#### What you have to do
Use the discussion of component libraries and CSS styling to answer these questions.
(a) Which framework does the first commenter report using instead of React?
(b) Which two CSS features are named as examples of things that were once not at all supported?
(c) For how long has one commenter been specializing in front-end dev?

#### Source extract
I assumed I would need to use one of these libraries at some point. But, perhaps since I am using Svelte instead of React, whenever I ask AI to do something, then since I don't already use a component lib it just spits out the HTML/CSS/TS to do the job from scratch (or, depending on how you look at it, output the mean component from its training data).

I have to point out it should organize the code and give the component a dedicated Svelte file (sure I could fix AGENTS md to do that).

I think with AI the usecase for these libraries is much lower. If there is anything complex you need AI can build it in some seconds specifically tailored for you, so..

> Why would you want to do this?

Have you tried completely customising a radio button with CSS? Feel free to demonstrate a heavily customised radio button style where you don’t hide the native appearance.

I almost had the same reaction tbh! Like I remember inline-grid and place-content for example was not at all supported css, it would've been a nightmare to do, but modern browsers css support is way more powerful than my mental model of them still is. So it's time to update that mental model.
Yes, several times. I've been specializing in front-end dev for over a decade.

I shared a simple example because Shadcn has a simple design.

You do often hide the native appearance if you need something complex, but doing that via CSS is still much simpler than a bunch of JS and a third party dependency.

If you have a specific design in mind I can show you how to do it.

The dropdown systems are something else, I spent almost as much time on that as I did on the rest of the interface when I tried Shadcn.

#### Source material
minimum. Its phonon energy is from the cell's curvature along Q about that minimum, and its Huang–Rhys factor counts the phonons in its relaxation. A barrier on the curves is the least classical energy at which the two states meet, with the carrier at its band's edge. Tunnelling or a crossing off the line can make a real activation energy far lower, and a repulsive centre's field adds to it. Marcus's is (released − λ)²/4λ, for the mean relaxation energy λ, where the two are within twofold. A capture is inverted if it releases more than the final charge's relaxation energy. Light's energies are vertical ones, between the level and that band's edge. They're given where they lie in the gap and both charges keep the carrier on the defect, and don't show that it glows. A width is at half height, for a Gaussian. A cross-section is for direct capture by many phonons alone, into one final structure, and is the coefficient over √(3kT/m), with the density-of-states mass. It leaves out capture through excited or hydrogen-like states, other vibrations, Auger capture and light, so a real one can be far larger. The carrier is taken to be in its band, though many oxides trap holes by themselves. A host's atom between the sites, with an empty site beside it, has sometimes just swung aside by about 1 Å, with its bonds whole. A small v is a vacancy.", "notes_with_values_in_HSE06_unless_they_name_another_method": ["In this host HSE06 traps a hole with no defect, about 0.24 eV from its band's edge. So a defect binds one only by as much as its level is deeper than that.", "Some of these results are doubtful; see the notes after them."], "band_gap_eV": {"HSE06": 4.21, "DD-r²SCAN": 5.54, "HISS": 5.39, "r²SCAN": 3.02}, "level_above_valence_band_eV": {"HSE06": 2.29, "DD-r²SCAN": 2.98, "HISS": 3.02, "r²SCAN": 1.31}, "distance_between_the_minima_u½Å": {"HSE06": 7.19, "DD-r²SCAN": 6.99, "HISS": 6.79, "r²SCAN": 6.97}, "longest_move_of_an_atom_Å": {"HSE06": 0.76, "DD-r²SCAN": 0.74, "HISS": 0.71, "r²SCAN": 0.74}, "part_of_each_relaxation_energy_from_ions_beyond_the_cell_eV": 0.3, "states": [{"charge": 3, "net_spin_μB": 0, "structure_in_HSE06": "One H lies between the sites, with 1 O at 1.00 Å. A 3-fold site of O is empty, 4.24 Å from the H.", "relaxation_energy_eV": {"HSE06": 1.83, "DD-r²SCAN": 1.96, "HISS": 2.05, "r²SCAN": 1.61}, "phonon_energy_meV": {"HSE06": 24, "DD-r²SCAN": 27, "HISS": 29, "r²SCAN": 24}, "Huang_Rhys_factor": {"HSE06": 66.0, "DD-r²SCAN": 66.0, "HISS": 64.0, "r²SCAN": 59.0}}, {"charge": 2, "net_spin_μB": 1, "structure_in_HSE06": "One H lies between the sites, with 1 O at 1.05 Å. A 3-fold site of O is empty, 3.77 Å from the H.", "relaxation_is_a_rough_one_from_an_extended_curve_in": "HSE06, DD-r²SCAN, HISS and r²SCAN", "relaxation_energy_eV": {"HSE06": 1.92, "DD-r²SCAN": 1.95, "HISS": 2.0, "r²SCAN": 1.77}, "phonon_energy_meV": {"HSE06": 29, "DD-r²SCAN": 31, "HISS": 33, "r²SCAN": 28},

#### Written reply
(a) The first commenter reports using Svelte.
(b) The two features named are inline-grid and place-content.
(c) The commenter has been specializing in front-end dev for over a decade.